1 In some WTO Agreements (but not TRIPs), developed countries were also given transitional periods.
Another important aspect of WTO’s work is dispute settlement. Trade relations often involve conflicting interests. Contracts and agreements, including those painstakingly negotiated in the WTO system, often need interpreting. When interpretations differ, disputes between countries may arise; the best way to settle these is through an agreed, standardized procedure. The WTO dispute settlement process consists of several stages. The first stage consists of consultations: the countries concerned have to agree to discuss the issue and see if they can reach agreement. If this fails, a Panel will be selected by the parties to the dispute or, failing that, appointed by the WTO Director General. The Panel will review the evidence and hear the arguments of both sides. The Panel will issue a report and its recommendations will be adopted by the Dispute Settlement Body by negative consensus (this means the report will be adopted unless there is a consensus in the Dispute Settlement Body - that is, among all WTO members - to reject it). Parties in the dispute have the option to appeal a Panel’s report; however the Appellate Body will only re-examine the legal interpretation of WTO Agreements and rules, it will not (re)evaluate the evidence.

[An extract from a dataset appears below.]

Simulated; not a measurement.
{"formula": "Fe8Sn2B3", "space_group": "Pmmn", "property": "orbital make-up of the electronic states", "method": {"name": "r²SCAN, with Löwdin's projections of the states", "program": "our DFT code", "known_error": "In our tests on 61 crystals, our DFT code and VASP agreed within 0.05 eV on a centre and 1 point on a share nine times in ten, but another choice of orbitals often changes a share by 10 to 60% of itself, and typically moves a centre by 0.1 eV, or by 0.3 for an early metal's d and 0.7 for a metal's p."}, "notes": ["Our DFT code projects the states on free atoms' orbitals, made orthogonal by Löwdin's method, and our own script averages over energy, so counts and shares are approximate.", "A shell's centre is the mean energy of the middle 80% of its filled states, over all its element's atoms, and its marks are the means around their 10% and 90% points. Its count includes its share of the bonds, so a formally empty shell has one too.", "Energies are from the Fermi level, and states are counted down to −12 eV, or −17 for Sn 5s, Sn 5p and B 2p. A shell may have gaps between its marks, so its centre is a mean and needn't be a level. Weight in a distant band can pull a mark far out, and the centre too.", "Densities of states are of both spins, and are converged to about 5%, except beside narrow peaks and in dips. Those at the Fermi level are averaged over about 0.1 eV, so beside a steep edge they take in its tail.", "The rest of the states lies in shells that aren't named, such as most elements' outer s, or in no orbital, as between the atoms. Most metals' empty p shells aren't projected on, so their neighbours' counts and shares take in part of that weight.", "These states are calculated without spin–orbit coupling, which would split Sn 5p.", "The remaining notes are on the crystal's structure and ground state.", "r²SCAN puts the magnetic metals Cr, Fe and Co too low in energy beside many of their compounds, so one that has been made can seem unstable, most of all where that element is among its competing phases. r²SCAN puts grey tin, the reference for Sn, about 0.1 eV per atom too far below white tin, the metal (against the real difference in Mehl et al., arXiv:2010.07168). So a metal's formation energy can be about 0.1 eV too high for each Sn atom, as our fit to measured intermetallics also finds, with a wide scatter. That changes its energy above the hull only where elemental Sn is a competing phase.", "r²SCAN can give a metal moments that are too large, or that the real one lacks, and can choose the wrong order."], "caution": "The crystal's structure or ground state is in some doubt; see the notes after the results.", "structure": {"origin_choice": 2, "cell": {"a": 2.965, "b": 14.987, "c": 6.792}, "sites": [["Fe", "2a", 0.25, 0.25, 0.1332], ["Fe", "2b", 0.25, 0.75, 0.2953], ["Fe", "4e", 0.25, 0.0357, 0.2523], ["Fe", "4e", 0.25, 0.111, 0.6282], ["Fe", "4e", 0.25, 0.664, 0.64], ["Sn", "4e", 0.25, 0.6159, 0.0305], ["B", "2a", 0.25, 0.25, 0.4819], ["B", "4e", 0.25, 0.5301, 0.5301]], "relaxed_in": "r²SCAN", "starting_structure": "a guess, made by putting other elements into a known structure and scaling its cell"}, "values": {"filled_shells": {"Fe 3d": {"electrons_per_atom": 6.8, "centre_eV": -2.87, "lower_mark_eV": -5.2, "upper_mark_eV": -1.0}, "Sn 5s": {"electrons_per_atom": 1.4, "centre_eV": -8.57, "lower_mark_eV": -10.9, "upper_mark_eV": -3.6}, "Sn 5p": {"electrons_per_atom": 3.1, "centre_eV": -4.17, "lower_mark_eV": -7.9, "upper_mark_eV": -1.4}, "B 2p": {"electrons_per_atom": 2.8, "centre_eV": -5.23, "lower_mark_eV": -9.1, "upper_mark_eV": -2.1}}, "states_at_the_fermi_level_per_eV_per_atom": 0.5, "mean_states_per_eV_per_atom_in_ranges_from_the_fermi_level": {"−1.5 to 0 eV": 0.58, "−0.3 to 0 eV": 0.5, "0 to 0.3 eV": 0.46, "0 to 1.5 eV": 0.72}, "shares_at_the_fermi_level_percent": {"Fe 3d": 80, "Sn 5p": 6, "B 2p": 6, "Sn 5s": 1, "the rest": 7}, "states_at_the_fermi_level_per_eV_per_atom_of_its_element": {"Fe 3d": 0.64, "Sn 5s": 0.037, "Sn 5p": 0.2, "B 2p": 0.13}}, "ground_state": {"method": "r²SCAN", "program": "our DFT code", "energy_above_hull_meV_per_atom": 127, "magnetic_order": "ferromagnetic"}, "notes_on_the_results": {"notes": ["Within 1.5 eV of the Fermi level the density of states, per eV and atom and averaged over about 0.1 eV, is highest (1.10) at the upper end of that range. Within 1.5 eV of the Fermi level it is lowest (0.44) at +0.15 eV.", "The remaining notes are on the crystal's structure and ground state.", "The crystal's relaxation moved far from the starting structure."]}, "run_times": {"this_property": ["Our DFT code, r²SCAN single point with density of states (26 atoms, 216 k-points, 1,100-point k-mesh for the density of states, spin-polarised): 4.2 min on 16 vCPUs (AMD EPYC)."]}}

The country that loses, must follow the Dispute Settlement Body’s recommendations. If it does not comply within a reasonable period of time, it may be required to provide compensation; otherwise, as a last resort, trade sanctions may be applied against that country.

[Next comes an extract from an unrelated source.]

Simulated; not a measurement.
{"formula": "Ca3TaNb2N6", "space_group": "C2/m", "property": "Bader charges", "method": {"name": "r²SCAN, with Bader's analysis of the density", "program": "our DFT code", "known_error": "In our tests on over 100 crystals, our DFT code's and VASP's mean charges of an element differed by 0.01 e in the median, and by about 0.3 e at most, in perchlorates, where our DFT code's match a calculation with all the electrons."}, "notes": ["A Bader charge is not an oxidation state: in a salt it's usually smaller, and in an alloy it also counts how the atoms share the space.", "Our own script averages the atoms' charges, and gives any maximum of the density on a bond between two like atoms of a non-metal or metalloid to those atoms.", "Electrons between the atoms, as in an electride, count as an atom's unless the density has a maximum there.", "The values leave out spin–orbit coupling."], "values": {"mean_charges_e": {"Ca": 1.38, "Ta": 2.39, "Nb": 2.11, "N": -1.79}, "mean_basin_volumes_Å3": {"Ca": 11.1, "Ta": 10.5, "Nb": 11.0, "N": 13.2}}, "structure": {"cell": {"a": 5.494, "b": 9.513, "c": 5.841, "beta": 108.28}, "sites": [["Ca", "2a", 0, 0, 0], ["Ca", "4g", 0, 0.3323, 0], ["Ta", "2d", 0, 0.5, 0.5], ["Nb", "4h", 0, 0.1664, 0.5], ["N", "4i", 0.243, 0, 0.7141], ["N", "8j", 0.2354, 0.3358, 0.7137]], "relaxed_in": "r²SCAN", "starting_structure": "a calculated one from the Alexandria database"}, "ground_state": {"method": "r²SCAN", "program": "our DFT code", "energy_above_hull_meV_per_atom": 28, "magnetic_order": "none"}, "run_times": {"this_property": ["Our DFT code, r²SCAN single point with Bader charges (12 atoms, 648 k-points): 14 s on 16 vCPUs (AMD EPYC)."]}}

So far, there have been about 20 WTO disputes related to the TRIPs Agreement; this represents about 10% of all WTO disputes. Taking into account the fact that TRIPs is only one of 26 Agreements, this is a fairly high percentage. Moreover, it could rise with the ending of the transitional period for developing countries; for most developing countries, the transitional period, at the end of which they have to comply with TRIPs standards, has ended in January 2000 (least developed countries have until January 2006).